Our teachers are doing what they must do to survive also. I see my friend Lisa as she runs out the door headed to her second job cleaning a church. Doug leaves for his job at Wal-mart, if it is not his weekend for National Guard. Others have started their own businesses after hours. The consistent theme is that none of us are able to afford to live on what we are making as teachers unless we are married with a spouse who is also working. The teachers in Memphis either have a lower cost of living or we are not doing a good job of managing our funds in our neck of the woods.
Children of Katrina did not make it to our small school. I had friends displaced during the storm. They started over sending their children to the school their children were zoned for in the places they settled. Somehow we missed the fact they could have chosen to send them to the school of their choice. Their children have adjusted to their new situations and are doing fine.
Sesame Street was a great thing when I was a child. I have a strong affection for Muppets. After all, Chrissy Gayle was born three blocks from where Kermit the frog was dreamed up. The maternity ward had murals of Miss Piggy, Kermit and the whole crew lovingly lining the walls waiting to great the new arrivals. The Muppets have become to commercial to suit me. I miss the good ole days. Why do babies have to be constantly having learning shoved down their throat even before they are out of the womb? Can’t they just look up at a mobile and discover things anymore? Can’t we just learn to sing our A, B, C’s and be happy? Take your kid away from the television, go outside, and play. Have a great summer!

### YOUR INSTRUCTIONS
Use the text about teachers, Katrina families and Sesame Street to answer these.
(a) What does Lisa do at her second job?
(b) Which school did the displaced friends send their children to?
(c) Which Muppets are named as being in the maternity ward murals?

### PROVIDED RECORDS

Simulation summary

Gd2BeO4 [No. 62] by HSE06 -> net magnetic moment μ 0.00 μB/atom
Li2LuSiN3 [No. 12] by r2SCAN -> net magnetic moment μ 0.00 μB/atom
HfVSi [Pnma] by PBEsol -> net magnetic moment μ 0.00 μB/atom
AcOBr [P4/nmm] by r²SCAN+rVV10 -> net magnetic moment μ 0.00 μB/atom
Cu2Zn5BeAl2Se4S6 [No. 5] by HSE06 -> net magnetic moment μ 0.00 μB/atom
Ba2ZrTeO6 [No. 160] by r2SCAN -> net magnetic moment μ 0.00 μB/atom
BaLaSb [P4/nmm] by r²SCAN+rVV10 (remark: the magnetic order is undecided) -> net magnetic moment μ 0.50 μB/atom
Sn7H [P-3m1] by r²SCAN+rVV10 -> net magnetic moment μ 0.00 μB/atom
ZrTi2N3 [No. 70] by r2SCAN -> net magnetic moment μ 0.00 μB/atom
LaHf2N3 [No. 194] by r2SCAN -> net magnetic moment μ 0.00 μB/atom
Rb2CaHfO4 [No. 13] by r2SCAN -> net magnetic moment μ 0.00 μB/atom
Hf2Sb2N [No. 164] by revTPSS -> net magnetic moment μ 0.00 μB/atom
Mg12GeAs3N4 [No. 229] by r2SCAN -> net magnetic moment μ 0.00 μB/atom
CaTeF6 [No. 160] by r²SCAN0 -> net magnetic moment μ 0.00 μB/atom
CaRh3Be2 [No. 191] by r2SCAN -> net magnetic moment μ 0.00 μB/atom
Cu17S8 [P2] by r²SCAN+rVV10 -> net magnetic moment μ 0.00 μB/atom
Hf2Zr4Ru5Pt2 [No. 139] by r2SCAN -> net magnetic moment μ 0.00 μB/atom
Tl2Sc6N3S2 [No. 164] by r2SCAN -> net magnetic moment μ 0.00 μB/atom
AlMo(PO4)3 [No. 148] by r2SCAN -> net magnetic moment μ 0.00 μB/atom
double perovskite Ba2CoMoO6 by r²SCAN+U -> net magnetic moment μ 0.00 μB/atom
Cs8(SH)4(SeH)3F [No. 6] by r²SCAN+rVV10 -> net magnetic moment μ 0.00 μB/atom
ZnBeGeSiN4 [Pc] by HSE06 -> net magnetic moment μ 0.00 μB/atom
Y5Sn4 [No. 62] by r2SCAN -> net magnetic moment μ 0.00 μB/atom
AuTaS3 [Cmcm] by r2SCAN -> net magnetic moment μ 0.00 μB/atom
Na8Ta2WSe12 [No. 9] by r²SCAN+rVV10 -> net magnetic moment μ 0.00 μB/atom
Nb2Ru [No. 164] by r2SCAN -> net magnetic moment μ 0.00 μB/atom
KBaWN3 [No. 64] by HSE06 -> net magnetic moment μ 0.00 μB/atom
RbK2TmV2O8 [No. 164] by r2SCAN (remark: 4f moments left out) -> net magnetic moment μ 0.00 μB/atom
Sr12Mg2ZrAs8Te4 [No. 3] by HSEsol -> net magnetic moment μ 0.00 μB/atom
LiTlZnO3 [No. 20] by r²SCAN+rVV10 -> net magnetic moment μ 0.00 μB/atom
AlTi3O6 [R-3] by r2SCAN -> net magnetic moment μ 0.00 μB/atom
Mg2Si3O8 [No. 12] by r2SCAN -> net magnetic moment μ 0.00 μB/atom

### EXERCISE RESULT
(a) She cleans a church.
(b) The school their children were zoned for in the places they settled.
(c) Miss Piggy and Kermit.